● **Directions for this task**:
Output the records. Match them exactly.

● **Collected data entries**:
{"formula": "ScGe2TaO8", "sg": "I-4m2, #119", "xc": "GGA-PBEsol", "remark": "without LO-TO splitting", "highest Γ-point phonon frequency [1/cm]": 911}
{"formula": "PdO2", "sg": "P-3m1, #164", "xc": "LDA", "remark": "doubtful: it relaxed to a cell whose proportions differ from the given one's by over 8%; without LO-TO splitting", "highest Γ-point phonon frequency [1/cm]": 590}
{"formula": "TiGeO4", "sg": "F-43m, #216", "xc": "r²SCAN", "frequency of the highest optical mode at Γ in the computed cell [1/cm]": 1051}
{"formula": "Mo2Si", "sg": "P-31m, #162", "xc": "PET-OMAD-S (machine-learned potential)", "lowest zone-centre optic mode frequency (negative when imaginary) [1/cm]": 50.99}
{"formula": "Ti2MoS5Se", "sg": "Cm, #8", "xc": "rVV10", "lowest zone-centre optic mode frequency (negative when imaginary) [1/cm]": 80.80}
{"formula": "SrTiF5", "sg": "C2/c, #15", "case": "pressure: 3 GPa", "xc": "PET-OMat-S (machine-learned potential)", "volume [Å³/atom]": 16.2}
{"formula": "LaAgZnIn", "sg": "F-43m, #216", "xc": "GGA-PBEsol", "compression modulus [GPa]": 72}
{"formula": "CaMg5As4", "sg": "P-3m1, #164", "xc": "GGA-PBEsol", "remark": "doubtful", "static relative permittivity": 19.3}
{"formula": "W3Zn2CdGa6", "sg": "Fmmm, #69", "xc": "AM05", "electronic DOS in a window of about ±0.4 eV centered on the Fermi energy [states/eV per atom]": 0.190}
{"formula": "AuPd2Zn", "sg": "I4/mmm", "xc": "GGA-PBEsol", "remark": "without LO-TO splitting", "highest Γ-point phonon frequency [1/cm]": 200}
{"formula": "BaRh2GaAs", "sg": "I4mm, #107", "xc": "r²SCAN-L", "volume [Å³/atom]": 21.5}
{"formula": "ScInN2", "sg": "P3m1", "xc": "LDA", "remark": "doubtful", "hole conductivity effective mass (directional harmonic mean) [m0]": 0.633}
{"formula": "ordered HgS0.2Se0.8", "sg": "I4/mmm, #139", "xc": "r²SCAN", "lowest zone-centre optic mode frequency (negative when imaginary) [1/cm]": 24.72}
{"formula": "Hf2SnNbO8", "sg": "Cmm2, #35", "xc": "GGA-PBEsol", "Debye temperature from elastic constants [K]": 490.3}
{"formula": "GeCu2O4", "sg": "C2/c, #15", "case": "+2.4% axial strain in the [100] direction", "experiment": "unstrained GeCu2O4 (I41/amd): ordered moment 0.89 μB (for Cu, 2 K, neutron powder diffraction)", "xc": "LDA", "largest local magnetic moment (spin contribution) [μ_B]": 0.000}
{"formula": "ordered HgSe0.75Te0.25", "sg": "Cm, #8", "xc": "r²SCAN", "remark": "without LO-TO splitting", "highest Γ-point phonon frequency [1/cm]": 167}
{"formula": "Hf3TiC2Ge2", "sg": "P3m1, #156", "xc": "PET-OMat-S (machine-learned potential)", "elastic constant C44 [GPa]": 113.1, "Poisson's ratio (Voigt–Reuss–Hill average)": 0.239, "longitudinal wave speed c_L in a polycrystal [km/s]": 5.205, "polycrystalline shear wave velocity [km/s]": 3.048, "Debye temperature from elastic constants [K]": 404.4}
{"formula": "GaAlBSb3", "sg": "C2221, #20", "xc": "GGA-PBEsol", "lowest zone-centre optic mode frequency (negative when imaginary) [1/cm]": 55.97, "lattice thermal conductivity at 300 K, averaged over x, y and z [W m-1 K-1]": 20.43, "mean phonon thermal conductivity κ_ph at 300 K, excluding phonon-isotope scattering [W m-1 K-1]": 20.85}
{"formula": "KAlSiO4", "sg": "I-4, #82", "xc": "HSE06", "lowest zone-centre optic mode frequency (negative when imaginary) [1/cm]": 78.02}
{"formula": "Sn2BiSbSe5", "sg": "Cm", "xc": "MS-B86bl", "formation energy from the elements [eV/atom]": -0.26}
{"formula": "Zr2SnS2Se4", "sg": "P3m1, #156", "case": "+1.2% axial strain in the [11-20] direction", "xc": "LDA", "strain energy [meV per atom]": 1.120, "uniaxial stress (tension positive) [GPa]": 1.331}
{"formula": "cubic CaZrF6", "sg": "Fm-3m, #225", "xc": "QSGW", "theoretical direct band gap [eV]": 13.29}
{"formula": "Ni2AuGa", "sg": "P4/mmm", "xc": "SCAN", "remark": "doubtful: the average over energy may be far from the value at the Fermi level itself, and can even change the other way", "electronic DOS in a window of about ±0.2 eV centered on the Fermi energy [states/eV per atom]": 0.520, "average band velocity magnitude at E_F [10⁵ m/s]": 1.900}
{"formula": "NaSrLaBr6", "sg": "P3, #143", "xc": "HSE06", "compression modulus [GPa]": 31}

● **Output of the exercise**:
{"formula": "ScGe2TaO8", "sg": "I-4m2, #119", "xc": "GGA-PBEsol", "remark": "without LO-TO splitting", "highest Γ-point phonon frequency [1/cm]": 911}
{"formula": "PdO2", "sg": "P-3m1, #164", "xc": "LDA", "remark": "doubtful: it relaxed to a cell whose proportions differ from the given one's by over 8%; without LO-TO splitting", "highest Γ-point phonon frequency [1/cm]": 590}
{"formula": "TiGeO4", "sg": "F-43m, #216", "xc": "r²SCAN", "frequency of the highest optical mode at Γ in the computed cell [1/cm]": 1051}
{"formula": "Mo2Si", "sg": "P-31m, #162", "xc": "PET-OMAD-S (machine-learned potential)", "lowest zone-centre optic mode frequency (negative when imaginary) [1/cm]": 50.99}
{"formula": "Ti2MoS5Se", "sg": "Cm, #8", "xc": "rVV10", "lowest zone-centre optic mode frequency (negative when imaginary) [1/cm]": 80.80}
{"formula": "SrTiF5", "sg": "C2/c, #15", "case": "pressure: 3 GPa", "xc": "PET-OMat-S (machine-learned potential)", "volume [Å³/atom]": 16.2}
{"formula": "LaAgZnIn", "sg": "F-43m, #216", "xc": "GGA-PBEsol", "compression modulus [GPa]": 72}
{"formula": "CaMg5As4", "sg": "P-3m1, #164", "xc": "GGA-PBEsol", "remark": "doubtful", "static relative permittivity": 19.3}
{"formula": "W3Zn2CdGa6", "sg": "Fmmm, #69", "xc": "AM05", "electronic DOS in a window of about ±0.4 eV centered on the Fermi energy [states/eV per atom]": 0.190}
{"formula": "AuPd2Zn", "sg": "I4/mmm", "xc": "GGA-PBEsol", "remark": "without LO-TO splitting", "highest Γ-point phonon frequency [1/cm]": 200}
{"formula": "BaRh2GaAs", "sg": "I4mm, #107", "xc": "r²SCAN-L", "volume [Å³/atom]": 21.5}
{"formula": "ScInN2", "sg": "P3m1", "xc": "LDA", "remark": "doubtful", "hole conductivity effective mass (directional harmonic mean) [m0]": 0.633}
{"formula": "ordered HgS0.2Se0.8", "sg": "I4/mmm, #139", "xc": "r²SCAN", "lowest zone-centre optic mode frequency (negative when imaginary) [1/cm]": 24.72}
{"formula": "Hf2SnNbO8", "sg": "Cmm2, #35", "xc": "GGA-PBEsol", "Debye temperature from elastic constants [K]": 490.3}
{"formula": "GeCu2O4", "sg": "C2/c, #15", "case": "+2.4% axial strain in the [100] direction", "experiment": "unstrained GeCu2O4 (I41/amd): ordered moment 0.89 μB (for Cu, 2 K, neutron powder diffraction)", "xc": "LDA", "largest local magnetic moment (spin contribution) [μ_B]": 0.000}
{"formula": "ordered HgSe0.75Te0.25", "sg": "Cm, #8", "xc": "r²SCAN", "remark": "without LO-TO splitting", "highest Γ-point phonon frequency [1/cm]": 167}
{"formula": "Hf3TiC2Ge2", "sg": "P3m1, #156", "xc": "PET-OMat-S (machine-learned potential)", "elastic constant C44 [GPa]": 113.1, "Poisson's ratio (Voigt–Reuss–Hill average)": 0.239, "longitudinal wave speed c_L in a polycrystal [km/s]": 5.205, "polycrystalline shear wave velocity [km/s]": 3.048, "Debye temperature from elastic constants [K]": 404.4}
{"formula": "GaAlBSb3", "sg": "C2221, #20", "xc": "GGA-PBEsol", "lowest zone-centre optic mode frequency (negative when imaginary) [1/cm]": 55.97, "lattice thermal conductivity at 300 K, averaged over x, y and z [W m-1 K-1]": 20.43, "mean phonon thermal conductivity κ_ph at 300 K, excluding phonon-isotope scattering [W m-1 K-1]": 20.85}
{"formula": "KAlSiO4", "sg": "I-4, #82", "xc": "HSE06", "lowest zone-centre optic mode frequency (negative when imaginary) [1/cm]": 78.02}
{"formula": "Sn2BiSbSe5", "sg": "Cm", "xc": "MS-B86bl", "formation energy from the elements [eV/atom]": -0.26}
{"formula": "Zr2SnS2Se4", "sg": "P3m1, #156", "case": "+1.2% axial strain in the [11-20] direction", "xc": "LDA", "strain energy [meV per atom]": 1.120, "uniaxial stress (tension positive) [GPa]": 1.331}
{"formula": "cubic CaZrF6", "sg": "Fm-3m, #225", "xc": "QSGW", "theoretical direct band gap [eV]": 13.29}
{"formula": "Ni2AuGa", "sg": "P4/mmm", "xc": "SCAN", "remark": "doubtful: the average over energy may be far from the value at the Fermi level itself, and can even change the other way", "electronic DOS in a window of about ±0.2 eV centered on the Fermi energy [states/eV per atom]": 0.520, "average band velocity magnitude at E_F [10⁵ m/s]": 1.900}
{"formula": "NaSrLaBr6", "sg": "P3, #143", "xc": "HSE06", "compression modulus [GPa]": 31}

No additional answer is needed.